Eventually, Ross and writer/Ditko fan Neil Gaiman, best known for his “Sandman” graphic novels, got in to see the intensely private artist, but Ditko declined to appear on camera. Instead, he spoke to the two for half an hour before sending them on their way with a stack of Ditko’s more recent works.

Apart from designing Spider-Man and plotting many of the character’s early stories (Lee provided the cornball dialogue), Ditko created another Marvel superhero, Dr. Strange.

While never as popular as Spidey, Dr. Strange was a hit on college campuses and became, probably to Ditko’s horror, something of a drug-culture icon.

Dr. Strange, a master of the mystic arts, regularly visited otherworldly landscapes, and for some readers, that was the ultimate trip. An allusion to Dr. Strange appears in Tom Wolfe’s 1968 counterculture book, “The Electric Kool-Aid Acid Test.”

For his part, Ditko in the 1960s was attracted to the novels of Ayn Rand, and soon he adopted her radically individualist philosophy of rational self-interest, Objectivism.
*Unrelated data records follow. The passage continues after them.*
A slab (N52Rh6Ti52), relaxed in r2SCAN+rVV10 with the first 52 atoms held:
110
Lattice="10.77 0 0 0 10.77 0 0 0 24.9" pbc="T T F"
N 0 0 2
Ti 2.071 0.414 2
N 4.142 0.828 2
Ti 6.214 1.243 2
N 8.285 1.657 2
Ti 10.356 2.071 2
N 1.657 2.485 2
Ti 3.728 2.9 2
N 5.799 3.314 2
Ti 7.87 3.728 2
N 9.942 4.142 2
Ti 1.243 4.556 2
N 3.314 4.971 2
Ti 5.385 5.385 2
N 7.456 5.799 2
Ti 9.527 6.214 2
N 0.828 6.628 2
Ti 2.9 7.042 2
N 4.971 7.456 2
Ti 7.042 7.87 2
N 9.113 8.285 2
Ti 0.414 8.699 2
N 2.485 9.113 2
Ti 4.556 9.527 2
N 6.628 9.942 2
Ti 8.699 10.356 2
Ti 0 0 4.112
N 2.071 0.414 4.112
Ti 4.142 0.828 4.112
N 6.214 1.243 4.112
Ti 8.285 1.657 4.112
N 10.356 2.071 4.112
Ti 1.657 2.485 4.112
N 3.728 2.9 4.112
Ti 5.799 3.314 4.112
N 7.87 3.728 4.112
Ti 9.942 4.142 4.112
N 1.243 4.556 4.112
Ti 3.314 4.971 4.112
N 5.385 5.385 4.112
Ti 7.456 5.799 4.112
N 9.527 6.214 4.112
Ti 0.828 6.628 4.112
N 2.9 7.042 4.112
Ti 4.971 7.456 4.112
N 7.042 7.87 4.112
Ti 9.113 8.285 4.112
N 0.414 8.699 4.112
Ti 2.485 9.113 4.112
N 4.556 9.527 4.112
Ti 6.628 9.942 4.112
N 8.699 10.356 4.112
N 10.768 0.001 6.239
Ti 2.074 0.406 6.196
Ti 6.203 1.233 6.237
Ti 10.356 2.078 6.212
N 1.657 2.487 6.237
Ti 3.741 2.897 6.215
Ti 7.858 3.73 6.223
N 9.942 4.145 6.24
Ti 1.248 4.57 6.214
Ti 5.383 5.382 6.225
Ti 9.524 6.214 6.208
Ti 2.905 7.046 6.222
N 4.972 7.454 6.249
Ti 7.036 7.866 6.217
Ti 0.42 8.69 6.203
Ti 4.559 9.534 6.224
Ti 8.692 10.354 6.207
N 4.135 0.832 6.279
N 8.288 1.66 6.251
N 5.801 3.309 6.278
N 3.312 4.964 6.281
N 7.462 5.795 6.28
N 0.826 6.627 6.263
N 9.119 8.284 6.263
N 2.478 9.116 6.274
N 6.637 9.944 6.27
Ti 10.764 0.007 8.228
Ti 1.636 2.486 8.226
Ti 9.956 4.143 8.236
N 5.402 5.332 8.222
N 2.852 7.031 8.221
N 7.1 7.878 8.225
N 4.534 9.556 8.218
N 6.267 1.286 8.279
Ti 8.327 1.685 8.261
Ti 0.816 6.626 8.303
Ti 9.135 8.284 8.295
N 8.72 10.369 8.348
N 2.05 0.427 8.361
Ti 4.081 0.828 8.379
N 10.363 2.074 8.387
N 3.706 2.89 8.362
Ti 5.807 3.316 8.368
N 7.899 3.731 8.379
N 1.242 4.541 8.381
Ti 3.282 4.923 8.367
Ti 7.505 5.773 8.365
N 9.541 6.201 8.381
Ti 4.972 7.449 8.365
N 0.398 8.713 8.375
Ti 2.424 9.135 8.379
Ti 6.703 9.946 8.4
Rh 5.934 0.795 10.143
Rh 5.32 5.645 10.158
Rh 3.108 7.109 10.181
Rh 6.733 7.925 10.172
Rh 4.45 9.319 10.181
Rh 4.916 7.505 11.935

A slab (N52Rh6Ti52), relaxed in RPBE with the first 52 atoms held:
110
Lattice="10.77 0 0 0 10.77 0 0 0 24.9" pbc="T T F"
N 0 0 2
Ti 2.071 0.414 2
N 4.142 0.828 2
Ti 6.214 1.243 2
N 8.285 1.657 2
Ti 10.356 2.071 2
N 1.657 2.485 2
Ti 3.728 2.9 2
N 5.799 3.314 2
Ti 7.87 3.728 2
N 9.942 4.142 2
Ti 1.243 4.556 2
N 3.314 4.971 2
Ti 5.385 5.385 2
N 7.456 5.799 2
Ti 9.527 6.214 2
N 0.828 6.628 2
Ti 2.9 7.042 2
N 4.971 7.456 2
Ti 7.042 7.87 2
N 9.113 8.285 2
Ti 0.414 8.699 2
N 2.485 9.113 2
Ti 4.556 9.527 2
N 6.628 9.942 2
Ti 8.699 10.356 2
Ti 0 0 4.112
N 2.071 0.414 4.112
Ti 4.142 0.828 4.112
N 6.214 1.243 4.112
Ti 8.285 1.657 4.112
N 10.356 2.071 4.112
Ti 1.657 2.485 4.112
N 3.728 2.9 4.112
Ti 5.799 3.314 4.112
N 7.87 3.728 4.112
Ti 9.942 4.142 4.112
N 1.243 4.556 4.112
Ti 3.314 4.971 4.112
N 5.385 5.385 4.112
Ti 7.456 5.799 4.112
N 9.527 6.214 4.112
Ti 0.828 6.628 4.112
N 2.9 7.042 4.112
Ti 4.971 7.456 4.112
N 7.042 7.87 4.112
Ti 9.113 8.285 4.112
N 0.414 8.699 4.112
Ti 2.485 9.113 4.112
N 4.556 9.527 4.112
Ti 6.628 9.942 4.112
N 8.699 10.356 4.112
Ti 2.065 0.42 6.231
Ti 3.73 2.902 6.237
Ti 1.253 4.534 6.25
Ti 2.899 7.061 6.242
Ti 0.426 8.72 6.232
N 4.145 0.834 6.297
Ti 6.206 1.242 6.299
N 8.296 1.655 6.317
Ti 10.38 2.054 6.287
N 1.66 2.493 6.317
N 5.806 3.314 6.321
Ti 7.876 3.714 6.259
N 9.947 4.135 6.298
N 3.311 4.977 6.297
Ti 5.377 5.371 6.255
N 7.455 5.798 6.274
Ti 9.525 6.211 6.261
N 0.824 6.628 6.278
N 4.969 7.458 6.298
Ti 7.032 7.877 6.258
N 9.114 8.284 6.277
N 2.478 9.107 6.301
Ti 4.533 9.542 6.284
N 6.626 9.943 6.325
Ti 8.709 10.368 6.272
N 10.766 10.765 6.314
N 2.069 0.407 8.19
Ti 9.944 4.171 8.324
Ti 7.472 5.817 8.295
Ti 0.8 6.626 8.29
Ti 4.982 7.433 8.343
Ti 9.103 8.264 8.297
N 6.264 1.234 8.375
Ti 8.307 1.644 8.39
N 3.727 2.92 8.362
Ti 5.864 3.35 8.443
N 1.235 4.571 8.425
Ti 3.261 5.036 8.384
N 5.407 5.405 8.45
N 2.876 7.036 8.425
N 0.385 8.656 8.436
N 4.588 9.484 8.373
Ti 6.658 9.901 8.403
N 8.716 10.335 8.446
Ti 4.072 0.821 8.503
N 10.332 2.1 8.47
N 7.882 3.742 8.452
N 9.527 6.211 8.476
N 7.049 7.862 8.479
Ti 1.69 2.47 8.597
Ti 2.433 9.104 8.561
Ti 0.049 10.715 8.557
Rh 5.759 1.315 10.288
Rh 4.019 3.531 10.267
Rh 4.072 9.777 10.306
Rh 0.24 1.589 10.395
Rh 2.867 1.325 10.771
Rh 1.403 9.963 10.77

Zn 6.259 1.206 14.013
P 0 2.788 14.013
P 3.998 2.774 14.013
Zn 2.259 4.346 14.013
Zn 5.737 4.346 14.013
Zn 1.973 7.309 14.013
Zn 6.023 7.309 14.013
P 3.998 8.427 14.013
P 0 8.518 14.013
Zn 3.998 9.999 15.752
Zn 0 10.1 15.751
P 2.03 0 16.043
P 5.967 0 16.043
Zn 3.998 1.656 16.038
Zn 0 3.997 15.986
P 1.969 5.653 15.982
P 6.028 5.653 15.982
Zn 3.998 6.86 16.274
Zn 0 6.96 16.272
Zn 1.739 1.307 18.011
Zn 6.257 1.307 18.011
P 0 2.879 18.011
P 3.998 2.865 18.011
Zn 2.261 4.447 18.011
Zn 5.736 4.447 18.011
P 3.998 8.441 18.011
P 0 8.532 18.011
Zn 2.025 9.65 18.011
Zn 5.971 9.65 18.011
Zn 3.998 6.86 19.749
Zn 0 6.96 19.75
P 2.03 0 19.98
P 5.967 0 19.98
Zn 3.998 1.656 19.984
Zn 0 3.997 20.036
P 1.969 5.653 20.041
P 6.028 5.653 20.041
Zn 3.998 9.999 20.27
Zn 0 10.1 20.272
Zn 1.738 1.206 22.009
Zn 6.259 1.206 22.009
P 0 2.788 22.009
P 3.998 2.774 22.009
Zn 2.259 4.346 22.009
Zn 5.737 4.346 22.009
Zn 1.973 7.309 22.009
Zn 6.023 7.309 22.009
P 3.998 8.427 22.009
P 0 8.518 22.009
Zn 3.998 9.999 23.748
Zn 0 10.1 23.747
P 2.03 0 24.039
P 5.967 0 24.039
Zn 3.998 1.656 24.034
Zn 0 3.997 23.982
P 1.969 5.653 23.978
P 6.028 5.653 23.978
Zn 3.998 6.86 24.27
Zn 0 6.96 24.268
Zn 1.739 1.307 26.007
Zn 6.257 1.307 26.007
P 0 2.879 26.007
P 3.998 2.865 26.007
Zn 2.261 4.447 26.007
Zn 5.736 4.447 26.007
P 3.998 8.441 26.007
P 0 8.532 26.007
Zn 2.025 9.65 26.007
Zn 5.971 9.65 26.007
Zn 7.978 6.925 27.709
Zn 4.069 6.959 27.816
P 2.048 11.269 27.934
P 6.005 0.028 27.992
Zn 3.895 1.676 28.041
Zn 7.981 3.965 28.007
P 2.018 5.766 27.973
P 6.046 5.619 28.132
Zn 7.937 9.953 28.329
Zn 4.05 10.026 28.39
Zn 2.24 4.034 29.442
Zn 1.99 7.515 29.749
Zn 6.073 7.473 29.776
Zn 1.081 0.734 29.912
Zn 6 4.054 29.955
Zn 6.156 1.225 30.101
P 4.073 2.818 30.09
P 0.123 2.949 30.12
P 4.037 8.392 30.093
P 0.027 8.501 30.201
Zn 2.366 2.31 31.569
Zn 4.082 10.246 31.565
P 2.045 0.02 31.907
P 6.007 0.093 32.045
Zn 7.946 10.114 31.991
O 2.003 3.239 33.126
O 5.962 3.362 33.059
O 5.998 8.421 33.202
O 2.03 8.475 33.171
Ba 0.004 1.62 34.181
O 0.013 10.046 34.219
Ba 4.098 1.595 34.275
Ba 0.03 7.194 34.306
Ba 4.01 7.181 34.295
Ti 2.043 9.808 34.308
Ti 5.984 9.796 34.291
O 4.008 10.074 34.333
Ti 6.06 4.268 34.515
O 0.018 4.539 34.493
O 3.956 4.546 34.513
Ti 2.053 4.28 34.596
O 1.99 0.284 35.696
O 6.034 0.259 35.727
O 1.989 5.944 35.731
O 5.994 5.972 35.715
O 6.005 3.002 35.818
O 1.995 8.717 35.823
O 6.01 8.728 35.833
O 2.002 3.039 35.873
Ti 2.084 1.43 37.151
Ti 6.099 1.435 37.154
O 3.978 1.586 37.159
O 7.983 1.599 37.18
Ti 2.092 7.167 37.196
Ti 6.092 7.165 37.173
O 3.965 7.269 37.169
O 7.971 7.27 37.174
Ba 0.032 10.043 37.158
Ba 4.041 10.041 37.172
Ba 0.026 4.383 37.262
Ba 4.05 4.38 37.264
O 2.006 0.186 38.554
O 6.005 0.195 38.564
O 2.005 5.869 38.556
O 6.002 5.869 38.554
O 2.005 8.676 38.639
O 6.001 8.683 38.643
O 2.012 3.038 38.657
O 6.007 3.039 38.651
Ba 0.036 1.541 40.024
Ba 4.034 1.541 40.024
Ti 2.063 4.288 40.023
Ti 6.061 4.288 40.023
O 3.991 4.444 40.025
O 7.989 4.444 40.025
Ba 0.036 7.194 40.024
Ba 4.034 7.194 40.024
Ti 2.063 9.941 40.023
Ti 6.061 9.941 40.023
O 3.991 10.097 40.025
O 7.989 10.097 40.025
O 2.007 3.07 41.427
O 6.005 3.07 41.427
O 2.007 8.723 41.427
O 6.005 8.723 41.427
O 2.008 0.242 41.468
O 6.006 0.242 41.468
O 2.008 5.895 41.468
O 6.006 5.895 41.468
Ti 2.063 1.461 42.868
Ti 6.061 1.461 42.868
O 3.991 1.618 42.87
O 7.989 1.618 42.87
Ba 0.036 4.367 42.869
Ba 4.034 4.367 42.869
Ti 2.063 7.114 42.868
Ti 6.061 7.114 42.868
O 3.991 7.271 42.87
O 7.989 7.271 42.87
Ba 0.036 10.021 42.869
Ba 4.034 10.021 42.869
O 2.007 0.244 44.272
O 6.005 0.244 44.272
O 2.008 3.068 44.314
O 6.006 3.068 44.314
O 2.007 5.897 44.272
O 6.005 5.897 44.272
O 2.008 8.722 44.314
O 6.006 8.722 44.314
Ba 0.036 1.541 45.714
Ba 4.034 1.541 45.714
Ti 2.063 4.288 45.713
Ti 6.061 4.288 45.713
O 3.991 4.444 45.715
O 7.989 4.444 45.715
Ba 0.036 7.194 45.714
Ba 4.034 7.194 45.714
Ti 2.063 9.941 45.713
Ti 6.061 9.941 45.713
O 3.991 10.097 45.715
O 7.989 10.097 45.715
O 2.007 3.07 47.118
O 6.005 3.07 47.118
O 2.007 8.723 47.118
O 6.005 8.723 47.118
O 2.008 0.242 47.159
O 6.006 0.242 47.159
O 2.008 5.895 47.159
O 6.006 5.895 47.159
Ba 0.041 4.402 48.518
Ba 4.039 4.402 48.518
Ba 0.041 10.055 48.518
Ba 4.039 10.055 48.518
Ti 2.094 1.477 48.579
Ti 6.092 1.477 48.579
O 3.976 1.621 48.573
O 7.974 1.621 48.573
Ti 2.094 7.13 48.579
Ti 6.092 7.13 48.579
O 3.976 7.274 48.573
O 7.974 7.274 48.573
O 2.008 3.068 49.888
O 6.006 3.068 49.888
O 2.008 8.721 49.888
O 6.006 8.721 49.888
O 2.003 0.318 50.034
O 6.001 0.318 50.034
O 2.003 5.971 50.034
O 6.001 5.971 50.034
Ti 2.039 4.19 51.3
Ti 6.037 4.19 51.3
Ti 2.039 9.843 51.3
Ti 6.037 9.843 51.3
O 0.002 4.554 51.383
O 4 4.554 51.383
O 0.002 10.207 51.383
O 4 10.207 51.383
Ba 0.029 1.584 51.519
Ba 4.027 1.584 51.519
Ba 0.029 7.237 51.519
Ba 4.027 7.237 51.519
O 2.011 2.986 52.555
O 6.009 2.986 52.555
O 2.011 8.639 52.555
O 6.009 8.639 52.555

To this day, no one is sure why Ditko left Marvel. The prevailing theory is that the last straw was a dispute with Lee over the identity of Spider-Man’s nemesis, the Green Goblin. Lee wanted the Goblin to be an established character, but Ditko wanted the Goblin to be a nobody — symbolizing the Objectivist view of evil.

Oddly, Spider-Man is, in a way, an anti-Objectivist. He always makes sacrifices for the good of others. But perhaps Ditko intended a lesson of sorts in that. What does Spider-Man get for his selfless ways? A life of misery, mostly. His alter ego, Peter Parker, is always broke. He never has money to help his poor Aunt May whenever she gets sick or faces losing her home — both of which happen a lot.

No issue of “The Amazing Spider-Man” during the Lee/Ditko era ended without Peter wallowing in self-pity.

After Marvel, Ditko worked for poverty-row publisher Charlton Comics. The pay wasn’t great, but he had more creative freedom, working on characters like Captain Atom, the Blue Beetle, and, most importantly, The Question.

A brief stint at DC Comics followed, and along the way, Ditko turned out explicitly philosophical comics for smaller publishers. One character to emerge from that, Mr. A, served as Ditko’s mouthpiece: There is black, and there is white, and there is nothing in between.

For Ditko, the principle of the thing is the principle of the thing. So, whatever his reasons, he remains in the shadows, letting his work speak for itself.